The system-outage playbook — operating when the technology doesn’t

Operations · ~7 minute read

Every contact centre runs on three systems it cannot operate without: the telephony that carries the work, the CRM that carries the customer, and the WFM that carries the plan. Each fails differently, each needs its own degraded mode, and none of them can be improvised at the moment of failure. The outage playbook is the difference between a bad hour and a lost day.

Three outages, three different problems

Telephony down means customers cannot reach you at all — the problem is invisible from the floor (eerily quiet) and entirely visible to the customer. CRM down means customers reach agents who cannot see them — AHT climbs across every queue at once, error rates spike, and agents improvise with whatever they can remember. WFM down means the operation flies blind — the work and the customers are fine, but nobody knows who should be where, real-time visibility is gone, and adherence quietly dissolves.
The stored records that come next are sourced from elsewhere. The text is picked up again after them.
These notes report only estimates from a machine-learned model of what the named methods would give, not calculations or measurements. Some random noise has been added.

Estimated segregation energy (dopant energy at the best interface site minus that inside the semiconductor) for the LaGe (relaxed from COD 7222537)/Si(001) heterointerface hosting an extra Ag atom between lattice sites (remark: an idealized interface) (estimated r2SCAN): -2.08 eV.
Within estimated r2SCAN, the minimum segregation energy (interface minus semiconductor interior, at the most favourable site) for S at an interstitial site where amorphous TaYO4 meets Si(001) (remark: an idealized interface; a learned potential made the glass) comes to about -3.3 eV.
The estimated HSE06 defect-defect binding energy for Zr at an interstitial site and C occupying one Y site side by side in bixbyite Y2O3 (remark: all defects neutral) is 6.8 eV.
Note on 4H-SiC containing Sc at a site normally held by Si and interstitial Zn as nearest neighbours: binding energy (neutral pair relative to its separate neutral parts, positive if bound) with estimated HSE06 is 3.1 eV.
For substitutional Al placed at the Zr3Cu4Si2-on-Si(110) interface (remark: an idealized interface), the best-site segregation energy expected from estimated r2SCAN is -1.4 eV.
For reference, the estimated r2SCAN+rVV10 film-substrate work of separation (including relaxation, with the impurity remaining on the surface where it is more stable) for Ni(111)/RuO2(100) (rutile structure) with 1/3 ML of F between film and substrate (remark: this method has passed no lab check, and failed one on pairs that react) is 2.38 J/m2.
For an interface holding 7.6 atoms/nm² of Cl between Rh(001) and bixbyite-type In2O3(110) (remark: not checked against measurements), the relaxed work of separation at the estimated r2SCAN level of theory is 0.2 J/m2.
Evaluating the work of separation (relaxed separated slabs minus the joined interface, per unit area, with the impurity on its preferred side) for Au(111) on HfN(110) (rock salt structure) with Cl at 6.9 atoms per nm² where the two meet (remark: not checked against measurements) with estimated r2SCAN gives about 0.1 J/m².
If estimated r2SCAN is used for the Ca(111)-on-Ti-ended Ti2AlC(0001) (211 MAX structure) interface carrying C at 1.71 monolayer coverage (remark: not checked against measurements), the resulting relaxed separation work (lower of the values for leaving the impurity on the film or on the substrate) is about 3.1 J/m².
For a system consisting of Y on Si(110) with S occupying one Si site at the interface (remark: an idealized interface), the estimated r2SCAN best-site segregation energy (interface minus semiconductor interior) is -2.2 eV.
Q: What is the estimated HSE06 binding energy for substitutional Te on the O site directly beside P occupying one Cu site in Cu2O (remark: all defects neutral)? A: about 0.3 eV.
Next is Mg(0001) on ZrC(001) (rock salt structure) with C at a coverage of 0.86 ML trapped beneath the film (remark: this method has passed no lab check, and failed one on pairs that react), where estimated r2SCAN+rVV10 puts the relaxed work of separation (cost per unit area of detaching the film, with the impurity on the more favourable face) at 1.1 J/m2.
Q: What is the estimated HSE06 pair stabilization energy (energy saved by combining two neutral defects into a neutral complex) for one Al atom in place of a host Si atom with Zn occupying one Si site as its nearest neighbour in silicon? A: 0.7 eV.
Estimated r2SCAN+rVV10 puts the relaxed separation work (lower of the values for leaving the impurity on the film or on the substrate) for Ag(111)/Mo5Si3(101) (W5Si3 structure) with a sheet density of 9.6e14 H atoms per cm² between film and substrate (remark: this method has passed no lab check, and failed one on pairs that react) at 1.7 J/m².
Machine-learning estimates, not calculations

formula & symmetry & case & functional & migration barrier [eV] \\
\hline
yttrium fluoride & Pnma & migration of the Au interstitial, orthorhombic, q = +3 & surrogate HSE06 hybrid DFT & 2.01 \\
lithium tantalate & R3c & migration of the Au interstitial, rhombohedral, q = -1 & surrogate r2SCAN meta-GGA & 0.96 \\
cobalt disilicide & Fm-3m & Y–vacancy pair moving on the Si sublattice, fluorite-type & ML-r2SCAN meta-GGA & 2.4 \\
silicon carbide & F-43m & migration of the Ni interstitial, 3C, q = +1 & ML-estimated r2SCAN meta-GGA & 1.85 \\
ZnS & F-43m & N migration by the vacancy mechanism, zinc-blende, on S's site, paired with a vacancy of S, charge +1 & surrogate HSE06 hybrid DFT & 1.99 \\
hafnium oxide & Pca21 & migration of the Ni interstitial, polar orthorhombic, q = +3 & ML-r2SCAN meta-GGA & 2.8 \\
gallium oxide & C2/m & I–vacancy pair moving on the O sublattice, β-phase, q = +3 & ML-estimated r2SCAN meta-GGA & 2.51 \\
aluminum arsenide & F-43m & migration of the He interstitial, zinc-blende, q = +2 & surrogate r2SCAN meta-GGA & 0.98 \\
molybdenum disulfide & P63/mmc & migration of the Ni interstitial, bulk 2H, q = +2 & surrogate r2SCAN meta-GGA & 1.11 \\
strontium titanate & I4/mcm & migration of the As interstitial, tetragonal, q = +3 & estimated r2SCAN meta-GGA & 1.73 \\
zinc selenide & F-43m & migration of the Ge interstitial, zinc-blende, q = 0 & ML-r2SCAN meta-GGA & 0.66 \\
Si & Fd-3m & vanadium migration by the vacancy mechanism, diamond-cubic, on Si's site, paired with a vacancy of Si, charge +2 & surrogate r2SCAN meta-GGA & 1.78 \\
Si2N2O & Cmc21 & Ag migration by the interstitial mechanism, orthorhombic, charge -1 & estimated HSE06 hybrid DFT & 0.57 \\
magnesium oxide & Fm-3m & migration of the Na interstitial, rock-salt, q = +1 & surrogate r2SCAN meta-GGA & 1.02 \\
InGaAs2 & P-4m2 & migration of the Hf interstitial, ordered zinc-blende, q = +2 & ML-predicted r2SCAN meta-GGA & 1.24 \\
TiC & Fm-3m & Au migration by the vacancy mechanism, rock-salt, on Ti's site, paired with a vacancy of Ti & ML-r2SCAN meta-GGA & 4.92 \\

These calculated values have been blurred a little, so none is exact.

System: Hf migration by the vacancy mechanism in Al2O3 (R-3c, corundum, on Al's site, paired with a vacancy of Al, charge -2); functional: approximate HSE; migration barrier (within the (0 0 1) plane): about 2.79 eV.
Property: migration barrier (along [0 0 1]); system: V_O-mediated S_O diffusion in α-quartz O2Si (neutral charge state) (remark: At the highest saddle the closed shell isn't the lowest electronic state); approximate r²SCAN value: 4.9 eV.
Approximate r²SCAN migration barrier (in all three dimensions) for migration of the N interstitial in tetragonal O2Zr (3+ charge state) (remark: The lowest form's or the saddle's largest moves, in the smaller cell and then in HSE06, add up to over 0.8 Å, so HSE06's value is less sure): about 1.2 eV.
With exchange and correlation described by approximate r²SCAN, the migration barrier (in all three dimensions) for Ta migration by the vacancy mechanism in CoSi2 (Fm-3m, fluorite-type, on Co's site, paired with a vacancy of Co) is 2.61 eV.
Q: What is the approximate r²SCAN migration barrier (in all three dimensions) for migration of the C interstitial in bcc Nb? A: about 1.5 eV.
What does approximate HSE give for the migration barrier (in all three dimensions) of migration of the Cl interstitial in zinc-blende TeZn (1- charge state)? about 0.98 eV.
Method: approximate HSE; property: migration barrier (in all three dimensions); structure: V_O-mediated Cl_O diffusion in zircon-type O4SiZr (1+ charge state) (remark: At the highest saddle the closed shell isn't the lowest electronic state); value: about 4.3 eV.
Within approximate r²SCAN, the migration barrier (in all three dimensions) for Au migration by the interstitial mechanism in GaP (F-43m, zinc-blende, charge +1) comes to 0.1 eV.
Modelling migration of the In interstitial in monoclinic HfO2 (3+ charge state) with approximate r²SCAN, one finds that the migration barrier (within the (-1 0 2) plane) is 2.4 eV.
For the migration barrier (in all three dimensions) for V_In-mediated Al_In diffusion in zinc-blende InP (3- charge state), the approximate r²SCAN value is about 2.18 eV.
The approximate HSE migration barrier (in all three dimensions) for W migration by the interstitial mechanism in ZnSe (F-43m, zinc-blende, charge +3, unpaired electrons: 3) is about 1.5 eV.
The migration barrier (in all three dimensions) that approximate HSE assigns to migration of the Ru interstitial in bixbyite O3Y2 (2+ charge state) (remark: At the highest saddle the closed shell isn't the lowest electronic state; If the spin changes on the way, to 2 unpaired electrons, the barrier in r2SCAN could be as low as 3.00 eV; If the spin changes on the way, to 2 unpaired electrons, the barrier in HSE06 could be as low as 3.08 eV; If the spin changes on the way, to 4 unpaired electrons, the barrier in r2SCAN in the smaller cell could be as low as 3.35 eV) is 3.91 eV.

Machine-learning estimates, not calculations

Task: estimate the estimated r2SCAN+rVV10 result for a film of TiGe₂(111) on VNi₃(101).
Answer: work of separation 4.26 J/m²

Q: What does estimated r2SCAN+rVV10 give for a film of TiRu(100) on In(110)?
A: The work of separation is 3.53 J/m².

Q: What does estimated r2SCAN+rVV10 give for a film of SrZnO₂(001) on cubic GaN(111)A?
A: The work of separation is 2.71 J/m².

Q: What does estimated r2SCAN+rVV10 give for R-3m Bi4Se3(0001) on P63/mmc TaS2(0001)?
A: The work of separation is 0.48 J/m².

Source of all values: a machine-learned model estimating the named method's output, not calculations or measurements. Some random noise has been added.

[ML-r²SCAN+rVV10] The interfacial work of separation for Pd(111) on Mo2C(111) with 3/4 ML of boron trapped beneath the film (remark: this method has passed no lab check, and failed one on pairs that react) is 3.93 J/m2.
The segregation energy (final minus initial energy as the dopant leaves the semiconductor interior for the best interface site) for interstitial sulfur where Sc5Si3 (Mn5Si3 type) meets Ge(001) (remark: an idealized interface), according to ML-r2SCAN meta-GGA, is -4.2 eV.
For selenium at the oxygen position complexed with selenium at the oxygen position (Se_O–Se_O) in θ-Al2O3, ML-HSE06 hybrid DFT gives the complex binding energy (> 0 is attractive) for neutral defects as -1.6 eV.
The ML-r²SCAN+rVV10 data give the relaxed adhesion energy (work per area to split the interface, minimized over which surface keeps the impurity) for Mg(0001) deposited over fluorine impurities at 8.9e14 cm⁻² on TiB(210) (remark: this method has passed no lab check, and failed one on pairs that react) as about 1.49 J/m2.
The ML-r²SCAN+rVV10 number for the relaxed work of adhesion of the Ta(110)/Sc2O3(110) boundary decorated with 1/3 ML of zirconium (remark: this method failed a lab check: a work of adhesion's change between two substrates) is about 2.2 J/m2.
Estimated complex binding energy (positive means attraction) for neutral pair from neutral constituents for O-site Si adjacent to Cu at an interstitial site in ZrHfO4 (Pc, an ordered alloy) (ML-HSE06 hybrid DFT): about 2.6 eV.
For a system consisting of Se on Si's site next to interstitial Ta in diamond cubic Si (Fd-3m), the ML-HSE06 hybrid DFT pairing energy (energy cost of separating the pair) for neutral defects is 0.9 eV.
For the incremental interstitial binding energy for niobium at an interstitial site bound to the vacancy-centred As4V cluster in diamond-cubic Ge (Fd-3m) (remark: all defects neutral), the ML-HSE06 hybrid DFT value is 1.4 eV.
The short answer is that the ML-HSE06 hybrid DFT complex binding energy for neutral defects (positive means attraction) for the carbon-silicon pair (CTi–SiO) in anatase titanium dioxide (I4₁/amd, no. 141) is 1.69 eV.
The predicted segregation energy (best interface site versus semiconductor bulk, negative values favour pile-up) for an interstitial chlorine atom at the junction of amorphous Al0.9Mg0.1O1.45 and SiGe(001) (remark: an idealized interface; a learned potential made the glass), using ML-r2SCAN meta-GGA, is -3.2 eV.
Note that the ML-r²SCAN+rVV10 film-substrate work of separation (including relaxation, with the impurity remaining on the surface where it is more stable) for the Ag(111)/Ti2N(101) stack with sulfur at an areal density of 7.0 nm^-2 between the layers (remark: this method has passed no lab check, and failed one on pairs that react) is 0.86 J/m2.
The work of separation (relaxed separated slabs minus the joined interface, per unit area, with the impurity on its preferred side) for the Ca(001)/B-terminated ZrB2(0001) stack with 2.9e14 atoms/cm² of carbon between the layers (remark: not checked against measurements), according to ML-r2SCAN meta-GGA, is 2.7 J/m2.
With exchange and correlation described by ML-HSE06 hybrid DFT, the complex binding energy (energy cost of separating the pair) for neutral defects for a substitutional tin impurity adjacent to an interstitial cobalt atom (Sn_Ge–Coᵢ) in diamond-cubic germanium (Fd3̄m) is 0.1 eV.
With exchange and correlation described by ML-r2SCAN meta-GGA, the segregation energy per dopant atom for the iron interstitial in the interfacial region of Nb (bcc)/Ge(111) (remark: an idealized interface) is -3.17 eV.
A machine-learned model estimated all of the following values to approximate the stated functional; they are not calculations or measurements. Some random noise has been added.

At the ML-HSE06 level, the binding energy (energy released when two neutral defects form a neutral pair) for the first-neighbour pair formed by a substitutional Br atom and Mn at a site normally held by Ge in germanium is about 1.84 eV.
We report the ML-HSE06 complex binding energy (sum of the two neutral formation energies minus that of the neutral pair) for the 1NN complex of the Te-on-Si substitution with an interstitial Pd atom in Si (Fd-3m) as 0.9 eV.
In the ML-HSE06 description of the Hf interstitial and interstitial Zr side by side in silicon, the neutral-pair binding energy (positive when the pair is more stable than its separate neutral parts) is 1.5 eV.
We consider the Cr_Si substitutional defect next to the Cu-on-Ge substitution in SiGe (F-43m), for which the ML-HSE06 binding energy (neutral pair relative to its separate neutral parts, positive if bound) is 0.6 eV.
The ML-HSE06 defect binding energy (pair and separate parts all uncharged, positive means bound) for SiGe, ordered as zinc blende (the real alloy is random) with Sc at an interstitial site sitting right next to the B interstitial is 2.3 eV.
Note that the ML-HSE06 pair binding energy for a defect pair in silicon with the Nb_i defect next to a vacant lattice site (remark: all defects neutral) is about 3.0 eV.
In the ML-HSE06 description of a defect pair in SiGe with a single Y atom replacing Si next to Mg on the Si sublattice, the defect-pair binding energy (all species neutral, positive for attraction) is about 1.0 eV.
ML-HSE06 | the Nb interstitial immediately neighbouring a single Na atom replacing Ge in SiGe, ordered as zinc blende (the real alloy is random) | neutral complex binding energy | 2.7 eV
The ML-HSE06 result for the neutral-pair binding energy (positive when the pair is more stable than its separate neutral parts) of the 1NN complex of substitutional Ba with the F_i defect in Ge is about 1.9 eV.
If ML-HSE06 is used for one Mn atom in place of a host Si atom adjacent to a substitutional Sc atom in Si (Fd-3m), the resulting binding energy (drop in energy from two distant neutral defects to one neutral pair) is 1.97 eV.
Applied to Bi at a site normally held by Si paired with one Ti atom in place of a host Si atom at nearest-neighbour distance in silicon, ML-HSE06 gives the neutral complex binding energy as 1.26 eV.
Our ML-HSE06 estimate of the binding energy (drop in energy from two distant neutral defects to one neutral pair) for an extra Cr atom between lattice sites directly beside one Ca atom in place of a host Si atom in silicon is 2.57 eV.
ML-HSE06 defect-pair binding energy (all species neutral, positive for attraction) for interstitial Mo next to the Cr interstitial in silicon: 1.21 eV.
Checked the ML-HSE06 stepwise interstitial binding energy for the Pd_i defect added to a vacancy with one Sb on neighbouring lattice sites in silicon (remark: all defects neutral) and got 3.45 eV.
Modelling Si (Fd-3m) with the La-on-Si substitution sitting right next to the Zr_Si substitutional defect with ML-HSE06, one finds that the complex binding energy (sum of the two neutral formation energies minus that of the neutral pair) is 2.78 eV.
For a system consisting of an extra Au atom between lattice sites held at the P2V complex in Ge (Fd-3m), the ML-HSE06 capture energy (drop in energy on adding one neutral interstitial to the neutral cluster) is 4.51 eV.
Result for the 1NN complex of interstitial Co with Mn at an interstitial site in silicon, ML-HSE06 level, binding energy (drop in energy from two distant neutral defects to one neutral pair): 1.16 eV.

Treating these as one generic IT issue is the first failure: the correct response to each is almost opposite.

The playbook therefore holds three entries, not one. Each names the detection signal (and who confirms scope — one queue or all, one site or all), the degraded mode to switch to, the message to publish, and the escalation route with severity pre-agreed with IT. The scope check matters most: a partial outage handled as total wastes capacity; a total outage handled as partial burns an hour you do not have.

Degraded-mode operating — decided in advance

A degraded mode is a pre-defined way of running, not a euphemism for chaos. CRM down: agents work from a published offline script set, capture customer details on a structured form for later entry, and are explicitly relieved of normal AHT and quality expectations — announced, not assumed, because agents who think they are still being measured to normal standards will rush, err, and burn out inside an hour. Telephony down: the operation pivots to the channels still standing — outbound on mobiles where compliance allows, chat and email queues worked hard, the website and IVR carrier message updated within minutes.

WFM down has the most tempting failure mode: carry on and hope. Better is the paper plan — the last published schedule exported daily precisely for this moment, team leaders running breaks from a printout, and a single coordinator keeping a manual tally of state. None of these modes is good. All of them are better than improvisation, and every one of them only works if it was built, written down, and walked through before the day it was needed.

Queue messaging — honesty buys patience

During an outage the queue message is doing the work your agents cannot. The discipline is honesty with direction: we have a technical problem, here is what still works, here is what to do instead, here is when to try again. Customers forgive failure far more readily than they forgive pretence — a cheerful your call is important to us on a forty-minute degraded queue manufactures the anger that lands on the first agent who finally answers.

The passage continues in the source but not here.